Additionally this will allow proper tracking of the backing chain. --- src/qemu/qemu_driver.c | 108 +++++++++---------------------------------------- 1 file changed, 19 insertions(+), 89 deletions(-)
It's also a nice diffstat :)
@@ -12863,26 +12859,12 @@ qemuDomainSnapshotCreateSingleDiskActive(virQEMUDriverPtr driver, if (virAsprintf(&device, "drive-%s", disk->info.alias) < 0) goto cleanup;
- /* XXX Here, we know we are about to alter disk->src->backingStore if - * successful, so we nuke the existing chain so that future commands will - * recompute it. Better would be storing the chain ourselves rather than - * reprobing, but this requires modifying domain_conf and our XML to fully - * track the chain across libvirtd restarts. */ - virStorageSourceClearBackingStore(disk->src); -
Yay - moving the code in the direction that the comments hinted we should be moving.

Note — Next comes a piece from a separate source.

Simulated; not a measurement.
{"formula": "C14H8N6S2", "space_group": "P-1", "property": "effective masses", "method": {"name": "r²SCAN+rVV10 without spin–orbit coupling or phonons, as the bare bands' conductivity masses, averaged over each edge's carriers at 300 K", "program": "The DFT code and BoltzTraP2 26.3.1"}, "notes": ["A carrier's mass is the harmonic mean over directions.", "The distance to the next band is the least at one k-point, among the states within 0.1 eV of the edge.", "Coordinates of k are in the reciprocal axes of the conventional cell.", "The remaining notes are on the crystal's structure and ground state.", "In a crystal of molecules, the gap in r²SCAN+rVV10 was typically 35 to 45% narrower than by G₀W₀ in our tests."], "structure": {"cell": {"a": 6.123, "b": 8.943, "c": 12.015, "alpha": 84.79, "beta": 85.03, "gamma": 78.49}, "sites": [["C", "2i", 0.0375, 0.1473, 0.3817], ["C", "2i", 0.1427, 0.0245, 0.7001], ["C", "2i", 0.1491, 0.8793, 0.6658], ["C", "2i", 0.2099, 0.8866, 0.3573], ["C", "2i", 0.2197, 0.0288, 0.3943], ["C", "2i", 0.2642, 0.1545, 0.9553], ["C", "2i", 0.2685, 0.1198, 0.0701], ["C", "2i", 0.3017, 0.5774, 0.2324], ["C", "2i", 0.3033, 0.6229, 0.1153], ["C", "2i", 0.3953, 0.7559, 0.3723], ["C", "2i", 0.4262, 0.1707, 0.1259], ["C", "2i", 0.4289, 0.7467, 0.9343], ["C", "2i", 0.4386, 0.6181, 0.3155], ["C", "2i", 0.4478, 0.7161, 0.0498], ["H", "2i", 0.0405, 0.2595, 0.4082], ["H", "2i", 0.142, 0.1181, 0.9088], ["H", "2i", 0.1511, 0.0558, 0.1147], ["H", "2i", 0.2952, 0.7891, 0.6745], ["H", "2i", 0.285, 0.0515, 0.7367], ["H", "2i", 0.3048, 0.7038, 0.894], ["H", "2i", 0.3658, 0.0453, 0.4328], ["H", "2i", 0.4324, 0.1478, 0.2158], ["N", "2i", 0.0325, 0.8607, 0.3094], ["N", "2i", 0.1544, 0.4896, 0.2662], ["N", "2i", 0.1537, 0.5682, 0.0648], ["N", "2i", 0.3811, 0.4801, 0.6534], ["N", "2i", 0.4022, 0.2341, 0.8955], ["N", "2i", 0.4534, 0.2429, 0.5548], ["S", "2i", 0.0236, 0.4702, 0.1581], ["S", "2i", 0.2736, 0.4016, 0.5599]], "relaxed_in": "r²SCAN+rVV10", "starting_structure": "a measured one from the Crystallography Open Database"}, "values": {"electron_mass_mₑ": 5.6, "electron_masses_by_direction_mₑ": {"at 23° from the normal to the bc plane": 4.0, "at 15° from the normal to the ab plane": 4.8, "at 18° from [110]": 12}, "electron_density_of_states_mass_mₑ": 6.5, "effective_density_of_conduction_states_at_300_K_per_cm3": 4.2e+20, "conduction_bottom_at": "near k = (0.31, 0.39, −0.33)", "distance_to_the_next_conduction_band_eV": 0.03, "hole_mass_mₑ": 8.6, "hole_masses_by_direction_mₑ": {"at 4° from b": 3.8, "at 22° from the normal to the bc plane": 18, "at 13° from [101]": 30}, "hole_density_of_states_mass_mₑ": 7.9, "effective_density_of_valence_states_at_300_K_per_cm3": 5.5e+20, "valence_top_at": "Γ", "distance_to_the_next_valence_band_eV": 0.08}, "ground_state": {"method": "r²SCAN+rVV10", "program": "dft", "energy_above_hull_meV_per_atom": 266, "magnetic_order": "none"}, "notes_on_the_results": {"notes": ["The remaining notes are on the crystal's structure and ground state.", "Its volume ends 6% smaller than in the measured structure from which it began. The calculation leaves out thermal and zero-point expansion."], "on_the_method": {"known_error": "We have no test on crystals of molecules or on bands as narrow as its electrons' and holes', whose masses depend strongly on the functional, and whose real carriers often hop as small polarons."}}, "run_times": {"this_property": ["r²SCAN+rVV10 single point with band energies, 6 runs (60 atoms, 16 k-points): from 9 s (bands at 1 k-point) to 1.8 min (bands at 320 k-points) on 16 vCPUs (Intel Xeon), summing to 5.9 min.", "BoltzTraP2, band interpolation and Boltzmann transport (60 atoms, 8 bands, 445 irreducible k-points): 4 s on 4 vCPUs (Intel Xeon).", "Together these used 95 vCPU-minutes."]}}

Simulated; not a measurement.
{"formula": "MgCuGa", "space_group": "Pnma", "property": "optical response and colour of a metal", "method": {"name": "r²SCAN", "program": "dft", "known_error": "In our tests on 21 metals, its reflectance near 633 nm missed the measured one by 4 percentage points in the median, but by 19 to 28 in copper, TiN and AuAl₂, and in an earlier test by 38 in VN."}, "notes": ["The spectrum is that of independent particles, without local fields or spin–orbit coupling. The free electrons' damping isn't calculated, but taken as 0.1 eV. The transitions between bands are smeared by 0.1 eV, and their lifetimes, which would smooth peaks and dips, are left out.", "A reflectance is a flat surface's at normal incidence, and the colour is that of its mirror reflection in daylight. They and ε are means over polarisations. The film is free-standing and has that mean ε, and the sunlight is AM1.5G. The sphere is far smaller than the wavelength, and a value for a range is a mean over photon energy. The dip is the lowest clear local minimum from 390 to 750 nm, and its place is only rough.", "r²SCAN puts the filled d bands of Cu too high, so any transitions from them begin too low, in a true metal by some tenths of an eV.", "The lowest plasmon is taken as the first energy at which ε₁ rises through zero with an ε₂ under 2, or under 5 if that zero is sharp. The strongest peak of energy loss can lie far higher. Over 8 eV ε₁ often grazes zero, so the plasmon can be many eV wide, and another zero could have counted. Its energy hasn't been tested against measurement."], "caution": "The crystal's structure or ground state is in some doubt; see the notes after the results.", "values": {"unscreened_plasma_energy_of_free_electrons_eV": 5.84, "least_unscreened_plasma_energy_over_polarisations_eV": 5.21, "polarisation_of_plasmon_and_onset": "along b", "lowest_plasmon_eV": 13.79, "interband_onset_eV": null, "reflectance_percent": {"450 nm": 67, "550 nm": 65, "633 nm": 68, "650 nm": 69}, "permittivity_at_633_nm": {"ε1": -13, "ε2": 25}, "dip_in_reflectance": {"wavelength_nm": 550, "reflectance_percent": 65}, "interband_ε2": {"0.5 eV": 74, "0.75 eV": 71, "1 eV": 58, "1.25 eV": 40, "1.5 eV": 32, "2 eV": 24, "3 eV": 15, "5 eV": 3.7}, "plasmonic_quality_−ε1/ε2_at_633_nm": 0.5, "colour_CIELAB": {"L*": 85, "a*": 2, "b*": 0, "C*": 2}, "sunlight_absorbed_by_an_opaque_piece_percent": 28, "daylight_through_a_10_nm_film_percent": 17, "width_of_hyperbolic_range_eV": 0.0, "absorption_of_a_small_sphere_in_water_um2_per_um3": {"400 to 700 nm": 12, "700 to 1350 nm": 3.1}, "mean_interband_ε2_from_800_to_2500_nm": 54}, "structure": {"cell": {"a": 6.292, "b": 3.97, "c": 7.6}, "sites": [["Mg", "4c", -0.0262, 0.25, 0.1743], ["Cu", "4c", 0.2242, 0.25, 0.6436], ["Ga", "4c", 0.3438, 0.25, 0.9515]], "relaxed_in": "r²SCAN", "starting_structure": "a calculated one from the Open Quantum Materials Database"}, "ground_state": {"method": "r²SCAN", "program": "dft", "energy_above_hull_meV_per_atom": 38, "magnetic_order": "none"}, "notes_on_the_results": {"notes": ["The free electrons' plasma energy is 5.84 eV (5.2 along a, 6.4 along b and 5.9 along c). The plasmon is given for light polarised along b, where the crystal conducts best. With the transitions between bands, the lowest plasmon lies at 13.79 eV, where that polarisation's ε₁ rises through zero and ε₂, with the free electrons' part, is 0.51.", "For light polarised along b, the ε₂ of the transitions between bands is already over 1 at 0.3 eV, the lowest energy that is looked at, so no onset is given. A clear window, in which it stays under 1 just above the plasmon, is looked for only where the plasmon lies under 5 eV.", "At 633 nm, depending on the polarisation, it reflects 71% along a, 68% along b and 65% along c, a contrast of 7 points by the unrounded values.", "The absorption of a small sphere of it in water has no strong, clear peak between 0.5 and 5 eV, but rises to 116 μm² per μm³ by 5 eV. The sphere's plasmon needs ε₁ near −3.5 and a small ε₂.", "The remaining notes are on the crystal's structure and ground state.", "The crystal's relaxation moved far from the starting structure.", "The crystal lies 38 meV per atom above another structure of this formula, one from our own calculations in space group Cmcm."]}, "run_times": {"this_property": ["r²SCAN single point with independent-particle optics (12 atoms, 320 k-points, 160-point k-mesh for the optics, 144 bands, k·p interpolation between the k-points): 2.1 min on 4 vCPUs (Intel Xeon)."]}}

if (virStorageFileInit(snap->src) < 0) goto cleanup;
if (qemuGetDriveSourceString(snap->src, NULL, &source) < 0) goto cleanup;
- if (VIR_STRDUP(newsource, snap->src->path) < 0) - goto cleanup; - - if (persistDisk && - VIR_STRDUP(persistSource, snap->src->path) < 0) - goto cleanup;
One thing this code was trying to do is hoist all allocation up front, so that if we hit OOM, we have not made any permanent changes and can therefore safely roll back.

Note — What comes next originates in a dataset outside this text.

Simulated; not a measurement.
{"formula": "SrCrP2O7", "space_group": "P2_1/c", "property": "Bader charges", "method": {"name": "r²SCAN+U (U = 1 eV on Cr), with Bader's analysis of the density", "program": "our DFT code", "known_error": "In our tests on over 100 crystals, our DFT code's and VASP's mean charges of an element differed by 0.01 e in the median, and by about 0.3 e at most, in perchlorates, where our DFT code's match a calculation with all the electrons."}, "notes": ["Sites are numbered by element in the order of the structure's list, and are given only where an element's atoms differ by 0.05 e or more.", "A Bader charge is not an oxidation state: in a salt it's usually smaller, and in an alloy it also counts how the atoms share the space.", "Our own script averages the atoms' charges, and gives any maximum of the density on a bond between two like atoms of a non-metal or metalloid to those atoms.", "The remaining notes are on the crystal's structure and ground state.", "In our tests on oxides, the gap in r²SCAN with a U missed measured ones by 0.5 eV on average, and was about as often too wide as too narrow.", "r²SCAN+U can choose the wrong magnetic order, or give one to a crystal that really has none."], "values": {"mean_charges_e": {"Sr": 1.72, "Cr": 1.53, "P": 3.88, "O": -1.57}, "charges_of_unlike_sites_e": {"O1": -1.58, "O2": -1.58, "O3": -1.56, "O4": -1.61, "O5": -1.56, "O6": -1.55, "O7": -1.56}, "mean_basin_volumes_Å3": {"Sr": 17.0, "Cr": 11.4, "P": 2.8, "O": 15.3}}, "structure": {"cell": {"a": 5.441, "b": 8.302, "c": 13.639, "beta": 113.18}, "sites": [["Sr", "4e", 0.0081, 0.1574, 0.2215], ["Cr", "4e", 0.3206, 0.6448, 0.6108], ["P", "4e", 0.3285, 0.1973, 0.0141], ["P", "4e", 0.4072, 0.0389, 0.6612], ["O", "4e", 0.1244, 0.1815, 0.9013], ["O", "4e", 0.1842, 0.0616, 0.6995], ["O", "4e", 0.2577, 0.099, 0.0948], ["O", "4e", 0.3149, 0.1165, 0.5448], ["O", "4e", 0.3337, 0.6237, 0.7663], ["O", "4e", 0.3822, 0.6645, 0.472], ["O", "4e", 0.4748, 0.6351, 0.1498]], "relaxed_in": "r²SCAN+U (U = 1 eV on Cr)", "starting_structure": "a measured one from the Crystallography Open Database"}, "ground_state": {"method": "r²SCAN+U", "program": "our DFT code", "energy_above_hull_meV_per_atom": 0, "magnetic_order": "antiferromagnetic"}, "run_times": {"this_property": ["Our DFT code, r²SCAN+U single point with Bader charges (88 atoms, 36 k-points, spin-polarised): 3.8 min on 16 vCPUs (AMD EPYC)."]}}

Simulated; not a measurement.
{"formula": "MgSeF6", "space_group": "P2_1/c", "property": "infrared spectrum", "method": {"name": "r²SCAN, from the harmonic vibrations at Γ and the Born charges", "program": "dft", "known_error": "In our tests of r²SCAN on 200 measured infrared and Raman lines of 41 crystals, half of the frequencies were within 1.6% and nine in ten within 7%, soft ones worst, but no intensity was compared with a measurement."}, "notes": ["By symmetry, the optical modes are 9Ag + 9Bg, seen in Raman spectra alone; and 14Au + 13Bu, seen in infrared spectra alone.", "Only a few kinds of bond are examined in naming a mode's motion, so it may also stretch others.", "The lines are at their harmonic, transverse frequencies. Stability away from Γ wasn't calculated. Intensities are areas, averaged over directions and for a mole of the formula as it's written. A relative one has the largest as 100, and is null where symmetry forbids the line. Brackets give the direction of the field that is absorbed. Only the main shares of the kinetic energy are given.", "The remaining notes are on the crystal's structure and ground state.", "The gap of a halide in r²SCAN is typically 25 to 35% too narrow, by our tests."], "caution": "Some of these results are doubtful; see the notes after them.", "values": {"infrared_active_lines": 27, "strongest_line_cm-1": 323, "its_intensity_km_per_mol": 1028, "total_intensity_km_per_mol": 3896, "highest_polar_longitudinal_frequency_cm-1": 602, "lines": [{"frequency_cm-1": 49, "symmetry": "Au (∥ b)", "relative_intensity": 0, "raman_active": false, "kinetic_energy": "F 89%"}, {"frequency_cm-1": 63, "symmetry": "Bu (⊥ b)", "relative_intensity": 0, "raman_active": false, "kinetic_energy": "F 50%, Se 39%"}, {"frequency_cm-1": 70, "symmetry": "Au (∥ b)", "relative_intensity": 0, "raman_active": false, "kinetic_energy": "F 57%, Se 38%"}, {"frequency_cm-1": 101, "symmetry": "Ag", "relative_intensity": null, "raman_active": true, "kinetic_energy": "F 100%"}, {"frequency_cm-1": 106, "symmetry": "Bg", "relative_intensity": null, "raman_active": true, "kinetic_energy": "F 100%"}, {"frequency_cm-1": 106, "symmetry": "Au (∥ b)", "relative_intensity": 0, "raman_active": false, "kinetic_energy": "F 79%, Se 20%"}, {"frequency_cm-1": 116, "symmetry": "Bg", "relative_intensity": null, "raman_active": true, "kinetic_energy": "F 100%"}, {"frequency_cm-1": 118, "symmetry": "Au (∥ b)", "relative_intensity": 0, "raman_active": false, "kinetic_energy": "Se 39%, F 36%, Mg 25%"}, {"frequency_cm-1": 121, "symmetry": "Bu (⊥ b)", "relative_intensity": 0, "raman_active": false, "kinetic_energy": "F 100%"}, {"frequency_cm-1": 140, "symmetry": "Au (∥ b)", "relative_intensity": 5, "raman_active": false, "kinetic_energy": "F 97%"}, {"frequency_cm-1": 145, "symmetry": "Bu (⊥ b)", "relative_intensity": 5, "raman_active": false, "kinetic_energy": "F 94%"}, {"frequency_cm-1": 146, "symmetry": "Ag", "relative_intensity": null, "raman_active": true, "kinetic_energy": "F 100%"}, {"frequency_cm-1": 151, "symmetry": "Au (∥ b)", "relative_intensity": 0, "raman_active": false, "kinetic_energy": "F 96%"}, {"frequency_cm-1": 171, "symmetry": "Bu (⊥ b)", "relative_intensity": 0, "raman_active": false, "kinetic_energy": "F 90%"}, {"frequency_cm-1": 175, "symmetry": "Ag", "relative_intensity": null, "raman_active": true, "kinetic_energy": "F 100%"}, {"frequency_cm-1": 181, "symmetry": "Bg", "relative_intensity": null, "raman_active": true, "kinetic_energy": "F 100%"}, {"frequency_cm-1": 182, "symmetry": "Au (∥ b)", "relative_intensity": 3, "raman_active": false, "kinetic_energy": "F 72%, Se 15%"}, {"frequency_cm-1": 190, "symmetry": "Bu (⊥ b)", "relative_intensity": 1, "raman_active": false, "kinetic_energy": "F 76%, Mg 19%"}, {"frequency_cm-1": 192, "symmetry": "Ag", "relative_intensity": null, "raman_active": true, "kinetic_energy": "F 100%"}, {"frequency_cm-1": 202, "symmetry": "Au (∥ b)", "relative_intensity": 10, "raman_active": false, "kinetic_energy": "F 74%, Mg 16%"}, {"frequency_cm-1": 203, "symmetry": "Bu (⊥ b)", "relative_intensity": 11, "raman_active": false, "kinetic_energy": "F 71%, Mg 18%"}, {"frequency_cm-1": 205, "symmetry": "Bu (⊥ b)", "relative_intensity": 9, "raman_active": false, "kinetic_energy": "F 71%, Mg 17%"}, {"frequency_cm-1": 220, "symmetry": "Bg", "relative_intensity": null, "raman_active": true, "kinetic_energy": "F 100%"}, {"frequency_cm-1": 246, "symmetry": "Bg", "relative_intensity": null, "raman_active": true, "kinetic_energy": "F 100%"}, {"frequency_cm-1": 261, "symmetry": "Ag", "relative_intensity": null, "raman_active": true, "kinetic_energy": "F 100%"}, {"frequency_cm-1": 265, "symmetry": "Ag", "relative_intensity": null, "raman_active": true, "kinetic_energy": "F 100%"}, {"frequency_cm-1": 272, "symmetry": "Bg", "relative_intensity": null, "raman_active": true, "kinetic_energy": "F 100%"}, {"frequency_cm-1": 317, "symmetry": "Bu (⊥ b)", "relative_intensity": 94, "raman_active": false, "kinetic_energy": "F 63%, Mg 21%, Se 16%", "motion": "stretches Mg–F and Se–F"}, {"frequency_cm-1": 323, "symmetry": "Bu (⊥ b)", "relative_intensity": 100, "raman_active": false, "kinetic_energy": "F 63%, Se 19%, Mg 17%", "motion": "stretches Mg–F and Se–F"}, {"frequency_cm-1": 329, "symmetry": "Au (∥ b)", "relative_intensity": 67, "raman_active": false, "kinetic_energy": "F 60%, Mg 26%", "motion": "stretches Mg–F and Se–F"}, {"frequency_cm-1": 332, "symmetry": "Au (∥ b)", "relative_intensity": 30, "raman_active": false, "kinetic_energy": "F 55%, Mg 36%", "motion": "stretches Mg–F"}, {"frequency_cm-1": 345, "symmetry": "Au (∥ b)", "relative_intensity": 8, "raman_active": false, "kinetic_energy": "F 52%, Mg 46%", "motion": "stretches Mg–F"}, {"frequency_cm-1": 347, "symmetry": "Bu (⊥ b)", "relative_intensity": 2, "raman_active": false, "kinetic_energy": "F 61%, Mg 36%", "motion": "stretches Mg–F"}, {"frequency_cm-1": 382, "symmetry": "Bu (⊥ b)", "relative_intensity": 14, "raman_active": false, "kinetic_energy": "Mg 50%, Se 35%, F 16%"}, {"frequency_cm-1": 384, "symmetry": "Bu (⊥ b)", "relative_intensity": 11, "raman_active": false, "kinetic_energy": "Mg 53%, Se 31%, F 16%", "motion": "stretches Mg–F"}, {"frequency_cm-1": 386, "symmetry": "Au (∥ b)", "relative_intensity": 0, "raman_active": false, "kinetic_energy": "Mg 56%, Se 34%"}, {"frequency_cm-1": 406, "symmetry": "Ag", "relative_intensity": null, "raman_active": true, "kinetic_energy": "F 100%", "motion": "stretches Se–F"}, {"frequency_cm-1": 410, "symmetry": "Ag", "relative_intensity": null, "raman_active": true, "kinetic_energy": "F 100%", "motion": "stretches Se–F"}, {"frequency_cm-1": 411, "symmetry": "Bg", "relative_intensity": null, "raman_active": true, "kinetic_energy": "F 100%", "motion": "stretches Se–F"}, {"frequency_cm-1": 418, "symmetry": "Bu (⊥ b)", "relative_intensity": 2, "raman_active": false, "kinetic_energy": "Se 41%, Mg 34%, F 25%", "motion": "stretches Se–F"}, {"frequency_cm-1": 422, "symmetry": "Au (∥ b)", "relative_intensity": 4, "raman_active": false, "kinetic_energy": "Se 39%, F 31%, Mg 30%", "motion": "stretches Se–F"}, {"frequency_cm-1": 480, "symmetry": "Au (∥ b)", "relative_intensity": 0, "raman_active": false, "kinetic_energy": "F 40%, Se 39%, Mg 21%", "motion": "stretches Se–F"}, {"frequency_cm-1": 499, "symmetry": "Bg", "relative_intensity": null, "raman_active": true, "kinetic_energy": "F 100%", "motion": "stretches Se–F and Mg–F"}, {"frequency_cm-1": 583, "symmetry": "Bg", "relative_intensity": null, "raman_active": true, "kinetic_energy": "F 100%", "motion": "stretches Se–F"}, {"frequency_cm-1": 595, "symmetry": "Ag", "relative_intensity": null, "raman_active": true, "kinetic_energy": "F 100%", "motion": "stretches Se–F"}]}, "structure": {"cell": {"a": 5.186, "b": 5.427, "c": 9.134, "beta": 124.51}, "sites": [["Mg", "2a", 0, 0, 0], ["Se", "2d", 0.5, 0, 0.5], ["F", "4e", 0.1425, 0.1945, 0.4463], ["F", "4e", 0.2575, 0.7012, 0.4465], ["F", "4e", 0.3622, 0.0225, 0.2536]], "relaxed_in": "r²SCAN", "starting_structure": "a calculated one from the Alexandria database"}, "ground_state": {"method": "r²SCAN", "program": "dft", "energy_above_hull_meV_per_atom": 129, "magnetic_order": "none"}, "notes_on_the_results": {"notes": ["The second strongest line, at 317 cm⁻¹, is 94% as strong as the strongest, so a small error could make them change places.", "The Born charges, as means over directions and each element's atoms, are 2.54 for Mg, 4.69 for Se and −1.21 for F. A line's dipole needn't follow from the mean Born charges, since their principal values run from −2.64 to −0.47 for F."]}, "run_times": {"this_property": ["r²SCAN DFPT Γ-point phonons, permittivity and Born charges with their ground state (16 atoms, 48 k-points, further k-points of its own for the field's response): 26 s on 16 vCPUs (AMD EPYC)."]}}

@@ -12969,33 +12942,18 @@ qemuDomainSnapshotCreateSingleDiskActive(virQEMUDriverPtr driver, /* Update vm in place to match changes. */ need_unlink = false;
- VIR_FREE(disk->src->path); - virStorageNetHostDefFree(disk->src->nhosts, disk->src->hosts); - - disk->src->path = newsource; - disk->src->format = format; - disk->src->type = snap->src->type; - disk->src->protocol = snap->src->protocol; - disk->src->nhosts = snap->src->nhosts; - disk->src->hosts = newhosts; + if (!(tmp = virStorageSourceCopy(snap->src, false))) + goto cleanup;
But here, you've delayed the allocation until after we've already made some changes. You'll need to hoist the call to virStorageSourceCopy() to occur in the same place as the code it is replacing.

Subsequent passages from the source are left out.